My problem is that I am getting two different results. If I apply the definition: $$ \begin{array}{rccl} \varphi^+:& \mathbb{S}^3\cap\{t \geq 0\}:=\mathbb{S}^{3+}&\longrightarrow&\mathbb{D}^3\\ &(x,y,z,t)&\longmapsto&(x,y,z) \end{array} $$ $$ \begin{array}{rccl} \varphi^-:& \mathbb{S}^{3-}\cap\{t \leq 0\}:=\mathbb{S}^{3-}&\longrightarrow&\mathbb{D}^3\\ &(x,y,z,t)&\longmapsto&(x,y,z) \end{array} $$ The inverses: $$ \begin{array}{rccl} (\varphi^+)^{-1}:& \mathbb{D}^3&\longrightarrow&\mathbb{S}^{3+}\\ &(u,v,w)&\longmapsto&(u,v,w,\sqrt{1-u^2-v^2-w^2}) \end{array} $$ $$ \begin{array}{rccl} (\varphi^-)^{-1}:& \mathbb{D}^3&\longrightarrow&\mathbb{S}^{3-}\\ &(u,v,w)&\longmapsto&(u,v,w,-\sqrt{1-u^2-v^2-w^2}) \end{array} $$ If $\beta=t\;dx\wedge dy\wedge dz$: $$ \int_{\mathbb{S}^3}\beta=\int_{\mathbb{S}^{3-}}\beta+\int_{\mathbb{S}^{3+}}\beta=\int_{\mathbb{D}^3}\left[(\varphi^-)^{-1}\right]^*(\beta)+\int_{\mathbb{D}^3}\left[(\varphi^+)^{-1}\right]^*(\beta) $$ $$=-\int_{\mathbb{D}^3}\sqrt{1-u^2-v^2-w^2}\;du\;dv\;dw+\int_{\mathbb{D}^3}\sqrt{1-u^2-v^2-w^2}\;du\;dv\;dw=0 $$ And also $0$ for the other terms.
But using Stokes theorem I have: $$ \int_{\mathbb{S}^3}\alpha=\int_{\partial(\mathbb{D}^4)}\alpha=\int_{\mathbb{D}^4}\partial\alpha=\int_{\mathbb{D}^4}16\;dx\wedge dy\wedge dz\wedge dt=16\text{Vol}(\mathbb{D}^4)\not=0 $$ Where is the mistake? Which one is correct?
The Stokes's Theorem application is correct. The mistake comes in half of the first part: With the boundary orientation on $\Bbb S^3$, the chart $\varphi^+$ is orientation-reversing.
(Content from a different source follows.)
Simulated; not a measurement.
{"material": "amorphous Si₅₁La₄₉ oxynitride with 9% N", "family": "silicate, aluminate and oxynitride glasses", "design": {"Al": 0, "Mg": 0, "Sr": 0, "La": 49, "Y": 0, "Sc": 0, "Ta": 0, "Ti": 0, "nitrogen": 9}, "nominal_atomic_percent": {"Si": 19.03, "La": 18.29, "O": 57.04, "N": 5.64}, "method": "One small cell of this glass, which a learned potential quenched from the melt. r²SCAN in the DFT code relaxed the atoms without spin, in a cell whose volume the potential had set, and HSE06 was run on the result. A gap lies between a cell's highest filled and lowest empty levels at Γ, so tail and defect states count. The formation energy is from the elements' crystals and O₂ and N₂ molecules, with no correction. The quench is many orders of magnitude faster than any real melt's, and the glass has no hydrogen or pores, so a deposited film may be denser or lighter. This composition may crystallise, unmix or lose nitrogen when it is really melted.", "check_against_measurements": "None of these values has been checked against measurements.", "atoms_in_the_cell": {"La": 14, "N": 4, "O": 45, "Si": 15}, "shows_crystalline_order": false, "formation_energy_ev_per_atom": -3.191, "r2scan_gap_ev": 3.875, "hse06_gap_ev": 4.982, "relaxation": {"converged": true, "steps": 7, "energy_change_ev": -0.132, "largest_force_left_ev_per_angstrom": 0.043}, "structure_from_the_learned_potential": {"cubic_cell_side_angstrom": 10.443, "positions_angstrom": {"La": [[6.248, 6.342, 1.167], [3.714, 8.887, 5.388], [1.088, 1.758, 0.203], [9.392, 8.197, 9.766], [4.711, 3.248, 2.95], [3.076, 2.316, 6.775], [0.691, 3.843, 3.778], [9.558, 2.16, 7.276], [0.911, 5.557, 7.285], [8.375, 6.086, 5.029], [7.489, 0.35, 4.723], [2.187, 8.097, 1.379], [5.37, 6.025, 7.489], [5.981, 2.759, 9.893]], "N": [[8.243, 9.872, 2.372], [9.548, 5.671, 9.911], [1.238, 9.002, 5.965], [6.973, 8.546, 9.34]], "O": [[6.93, 2.305, 3.493], [0.854, 8.161, 8.49], [2.87, 4.666, 3.813], [3.263, 5.395, 8.475], [0.152, 5.669, 5.18], [7.897, 7.157, 2.754], [5.475, 9.893, 3.809], [10.156, 7.979, 1.599], [3.104, 1.72, 9.101], [3.896, 6.411, 5.595], [9.506, 8.516, 4.271], [1.79, 5.777, 0.189], [8.308, 3.093, 9.215], [5.339, 3.314, 7.658], [6.837, 3.956, 1.533], [9.845, 0.577, 5.242], [2.936, 9.851, 7.804], [0.549, 0.408, 8.064], [6.894, 5.237, 9.301], [2.875, 0.813, 4.874], [9.814, 0.151, 0.23], [3.32, 10.005, 2.581], [4.179, 4.256, 0.362], [7.207, 0.558, 0.135], [5.386, 8.419, 7.034], [5.116, 5.718, 3.168], [1.102, 3.267, 6.272], [6.498, 4.774, 5.81], [4.904, 2.678, 5.272], [5.029, 1.299, 1.692], [3.062, 7.396, 3.401], [7.574, 9.993, 6.982], [5.482, 9.186, 1.173], [0.84, 3.717, 9.223], [5.029, 0.083, 9.38], [1.005, 9.989, 3.423], [2.523, 10.007, 0.0], [0.459, 3.886, 1.34], [7.43, 2.279, 6.256], [8.804, 4.157, 3.433], [7.703, 7.292, 7.058], [8.783, 2.07, 1.679], [2.022, 1.925, 2.586], [4.089, 6.861, 0.166], [9.048, 4.763, 7.408]], "Si": [[1.265, 9.466, 7.573], [3.737, 6.039, 4.007], [2.282, 0.573, 3.402], [6.133, 3.236, 6.202], [8.967, 8.397, 2.666], [0.181, 9.64, 4.84], [0.444, 4.773, 0.001], [8.447, 4.728, 8.957], [6.199, 9.733, 10.211], [7.889, 3.178, 2.536], [8.536, 0.52, 1.169], [3.356, 5.484, 10.108], [6.932, 8.651, 7.574], [4.943, 10.266, 2.327], [3.399, 0.127, 9.229]]}}, "structure_relaxed_by_dft": {"cubic_cell_side_angstrom": 10.443, "positions_angstrom": {"La": [[6.251, 6.297, 1.197], [3.715, 8.877, 5.353], [1.156, 1.758, 0.216], [9.41, 8.176, 9.79], [4.658, 3.212, 2.971], [3.034, 2.298, 6.793], [0.646, 3.818, 3.805], [9.493, 2.12, 7.352], [0.865, 5.519, 7.282], [8.334, 6.076, 5.02], [7.491, 0.342, 4.743], [2.192, 8.068, 1.365], [5.393, 6.085, 7.522], [5.902, 2.73, 9.897]], "N": [[8.261, 9.893, 2.336], [9.511, 5.652, 9.933], [1.23, 9.064, 5.961], [6.971, 8.5, 9.317]], "O": [[6.883, 2.291, 3.516], [0.845, 8.249, 8.503], [2.845, 4.664, 3.864], [3.244, 5.37, 8.467], [0.098, 5.65, 5.154], [7.927, 7.177, 2.735], [5.506, 9.859, 3.79], [10.212, 8.016, 1.631], [3.177, 1.702, 9.134], [3.938, 6.44, 5.585], [9.496, 8.571, 4.279], [1.748, 5.783, 0.152], [8.237, 3.083, 9.254], [5.318, 3.312, 7.686], [6.779, 3.927, 1.546], [9.847, 0.642, 5.199], [2.978, 9.841, 7.79], [0.668, 0.517, 8.034], [6.863, 5.253, 9.312], [2.918, 0.827, 4.843], [9.813, 0.208, 0.172], [3.344, 9.97, 2.575], [4.115, 4.222, 0.366], [7.207, 0.556, 0.098], [5.482, 8.525, 6.915], [5.103, 5.674, 3.181], [1.09, 3.299, 6.301], [6.474, 4.794, 5.865], [4.879, 2.709, 5.295], [5.03, 1.267, 1.674], [3.064, 7.367, 3.383], [7.747, 10.03, 7.066], [5.515, 9.16, 1.16], [0.795, 3.681, 9.24], [5.054, 0.026, 9.338], [1.025, 10.014, 3.412], [2.542, 9.972, 10.422], [0.479, 3.877, 1.359], [7.398, 2.286, 6.259], [8.758, 4.143, 3.429], [7.739, 7.317, 7.03], [8.75, 2.084, 1.675], [2.081, 1.923, 2.561], [4.07, 6.823, 0.164], [9.022, 4.728, 7.448]], "Si": [[1.29, 9.526, 7.57], [3.732, 6.021, 4.017], [2.32, 0.565, 3.378], [6.106, 3.251, 6.23], [8.988, 8.427, 2.668], [0.181, 9.697, 4.827], [0.41, 4.751, 0.01], [8.403, 4.708, 8.99], [6.225, 9.705, 10.193], [7.836, 3.153, 2.547], [8.544, 0.544, 1.132], [3.322, 5.456, 10.093], [7.007, 8.691, 7.552], [4.976, 10.238, 2.312], [3.433, 0.102, 9.224]]}}, "run_times": ["a learned potential's quench at 7 K/ps in LAMMPS, 4 melts to a run, 4 runs (399 to 402 atoms): 3,752 to 3,775 s each on 4 vCPUs (AMD EPYC).", "a learned potential's quench of 6 small cells in LAMMPS (78 atoms): 240 s on 4 vCPUs (AMD EPYC).", "r²SCAN relaxation, 6 runs (78 to 80 atoms): 29 to 71 s each on 16 vCPUs (AMD EPYC, Intel Xeon).", "r²SCAN single point, 6 runs (78 to 80 atoms): 7 to 15 s each on 16 vCPUs (AMD EPYC, Intel Xeon).", "HSE06 single point, 6 runs (78 to 80 atoms): 15 to 25 s each on 16 vCPUs (AMD EPYC, Intel Xeon)."]}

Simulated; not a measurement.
{"fragment": "Ta(CH3)3", "formula": "TaC3H9", "face": "TaSi₂(10-12)", "about": "Part of a network of reactions for the thermal atomic layer deposition of TaSi2 on itself. The slab was cut from the crystal at rev-vdW-DF2's lattice (a = 4.800, c = 6.586 Å), and is 7.6 Å thick, with its lowest 52% of atoms held and Si outermost. In rev-vdW-DF2 it had the lowest surface energy of 24 endings of 6 low-index faces that aren't polar, each in its smallest cell, at chemical potentials midway between those of the film's equilibria with its two neighbouring solids. In rev-vdW-DF2's tests of this slab with Cl, CO and an adatom, a finer k-mesh than the energies' moved an energy of adsorption by up to 0.009 eV (0.6%), a wider cell (where the site was the same) by 0.01 eV (0.7%), and more held layers by 0.06 eV (3.8%), where the percentages are of those energies' mean size.", "method": "Plane-wave PAW DFT. rev-vdW-DF2 made the structures and vibrations, from starts that learned potentials proposed, and r²SCAN+rVV10, optB88-vdW and RPBE are single points on those structures. optB88-vdW is close kin to rev-vdW-DF2, so their agreement shows little, and RPBE has no dispersion, so it binds large fragments too weakly. A star marks what is adsorbed. Each fragment is alone in its cell on a clean face, where a film that grows is crowded and rough. Energies are electronic, with no zero-point energy unless they say so. The slab is Ta27Si60, with its lowest 45 atoms held, in a cell of 1.53 nm² by 25 Å, with a dipole correction. Its k-mesh is 2×2 shifted for structures and 3×3 shifted for energies, which are extrapolated from a Gaussian smearing of 0.2 eV. Each energy had a search for lower electronic states. rev-vdW-DF2's also tested for a magnet, and the other methods have spin only where it found one. Free molecules and solids were relaxed in rev-vdW-DF2 too, in cells and meshes of their own, and each method has one cutoff for them and the slab. Atoms count as bonded within 1.22 times the sum of their covalent radii plus 0.1 Å, and hollows of different stacking aren't told apart.", "search": "The learned potential PET-MAD relaxed 112 starts, which were made by docking it at random sites. It then tried 64 changes to the lowest. Another learned potential relaxed 144 more starts. DFT relaxed 5 of the proposed structures.", "known_errors": ["Against 9 binding energies of H, O and small molecules on Ru, Rh and Ir, derived from measurements, the mean absolute error was 0.33 eV (29% of the mean size) in rev-vdW-DF2, 0.49 (43%) in r²SCAN+rVV10, 0.33 (29%) in optB88-vdW and 0.29 (25%) in RPBE. In rev-vdW-DF2, all of them were too strong. RPBE's error is mostly that of NH₃ and two alkanes, which it binds too weakly or not at all. In rev-vdW-DF2, 7 differences between them of over 0.2 eV (0.61 on average) were 25% off, and 100% had the right sign. So rev-vdW-DF2 missed our pass mark (0.2 eV and 25%, with differences under 50% off and 85% right in sign). Trends between faces are barely tested. No measured case had a halogen, a precursor or a large ligand, or was on Mo or a compound.", "In all 26 whole reactions that were checked against tabulated enthalpies (of metal halides, carbonyls and RuO₄), all four methods put the way from the gaseous precursor to the film too far uphill, by a mean 1.6 to 1.9 eV a molecule (47% to 57% of the mean size). Their spread doesn't show this error, and how it's shared among the steps is unknown.", "A random 75 early fragments were searched again, about three times as hard and from another seed. In rev-vdW-DF2 that found a state over 0.1 eV lower (3% of a mean formation energy) in 6 of them, by at most 0.8 eV. The larger ones among them had had about 50 to 65 starts on PET-MAD, where later ones have 112."], "first_starts_that_became_something_else_on_PET-MAD": {"Ta(CH3)2* + CH3*": 14, "Ta(CH3)* + 2 CH3*": 2}, "formation_energy_eV": {"reaction": "Ta(solid) + 3 CH4(g) → Ta(CH3)3* + 1.5 H2(g)", "rev-vdW-DF2": 1.55, "r²SCAN+rVV10": 1.36, "optB88-vdW": 1.55, "RPBE": 2.62, "range": "1.26 eV, 71% of their mean size (0.19 eV without RPBE)", "signs": "agree"}, "in_rev-vdW-DF2": {"bonded": "Ta to 4 Si and 2 Ta; C to 1 Ta (×2); H to 1 Ta (×2)", "bonds_to_the_slab_Å": {"Ta1–Si(s)": [2.58, 2.58, 2.73, 2.88], "Ta1–Ta(s)": [2.99, 3.26], "C2–Ta(s)": [2.6], "H3–Ta(s)": [2.21], "C6–Ta(s)": [2.52], "H9–Ta(s)": [2.2]}, "own_bonds_Å": {"Ta1–C2": 2.24, "Ta1–C6": 2.26, "Ta1–C10": 2.21}, "bader_charge_e": 0.04, "bader_charges_e": {"Ta1": 1.54, "C2": -0.49, "C6": -0.55, "C10": -0.44}, "work_function_eV": {"clean": 4.94, "with_it": 4.6}, "d_band_centre_of_the_bonded_atoms_when_clean_eV": 0.62, "largest_move_of_a_slab_atom_Å": 0.77, "wavenumbers_cm-1": "64 91 117 131 154 177 189 200 267 301 308 369 414 439 467 519 534 579 610 623 680 1144 1234 1245 1300 1309 1361 1378 1385 1390 2604 2626 2806 2895 2912 2961 2987 2991 3000", "poses_and_their_eV_above_it_on_the_structures_mesh": [["Ta to 4 Si and 2 Ta; C to 1 Ta (×2); H to 1 Ta (×2)", 0.0], ["Ta to 4 Si and 2 Ta; C to 1 Ta (×2); H to 1 Ta (×2)", 0.03], ["Ta to 3 Si and 2 Ta; C to 1 Ta; H to 1 Ta; C to 1 Si", 0.47]], "structure_Å": "Ta1 0.00 0.00 1.01; C2 0.43 2.02 1.90; H3 0.55 3.05 1.44; H4 1.33 1.91 2.52; H5 -0.46 2.16 2.53; C6 -1.82 -1.11 1.75; H7 -1.54 -2.03 2.29; H8 -1.89 -0.27 2.49; H9 -2.92 -1.24 1.52; C10 0.94 -0.87 2.82; H11 0.37 -0.59 3.73; H12 0.93 -1.97 2.75; H13 1.99 -0.56 2.98; Si(s) -0.19 -0.15 -1.56; Ta(s) -2.57 -1.13 -0.65; Ta(s) 0.60 2.40 -0.67; Si(s) 1.64 -1.74 -0.59; Si(s) 2.43 0.61 -0.07; Si(s) -1.91 1.39 -0.03"}, "notes_on_the_results": {"doubts": ["It moves an atom of the slab by 0.77 Å, so it doesn't simply lie on the face as that was cut."]}, "run_times": ["a search for a fragment's poses with the learned potential PET-MAD (100 atoms): 681 s on 16 vCPUs (AMD EPYC).", "relaxations with a learned potential, and not DFT (100 atoms): 31 s on one shared H100.", "rev-vdW-DF2 relaxation of a slab, 6 runs (87 to 100 atoms): 36 to 1,225 s each on 16 vCPUs (AMD EPYC, Intel Xeon).", "rev-vdW-DF2 single point on a slab, with a search for lower electronic states, 3 runs (87 to 100 atoms): 24 to 342 s each on 16 vCPUs (AMD EPYC).", "r²SCAN+rVV10 single point on a slab, with a search for lower electronic states, 2 runs (87 to 100 atoms): 135 to 202 s each on 16 vCPUs (AMD EPYC).", "optB88-vdW single point on a slab, with a search for lower electronic states, 2 runs (87 to 100 atoms): 43 to 69 s each on 16 vCPUs (AMD EPYC).", "RPBE single point on a slab, with a search for lower electronic states, 2 runs (87 to 100 atoms): 48 to 71 s each on 16 vCPUs (AMD EPYC).", "rev-vdW-DF2 force constants of an adsorbate by finite differences in the DFT code, 3 runs (100 atoms): 487 to 1,754 s each on 16 vCPUs (AMD EPYC, Intel Xeon)."]}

So you should get two positive terms for your integrals. (In your computation, in the $\varphi^-$ integral, $-4t\ge 0$, and in the $\varphi^+$ integral, you must change sign to compensate for the orientation reversal, and so $-(-4t)\ge 0$ once again.)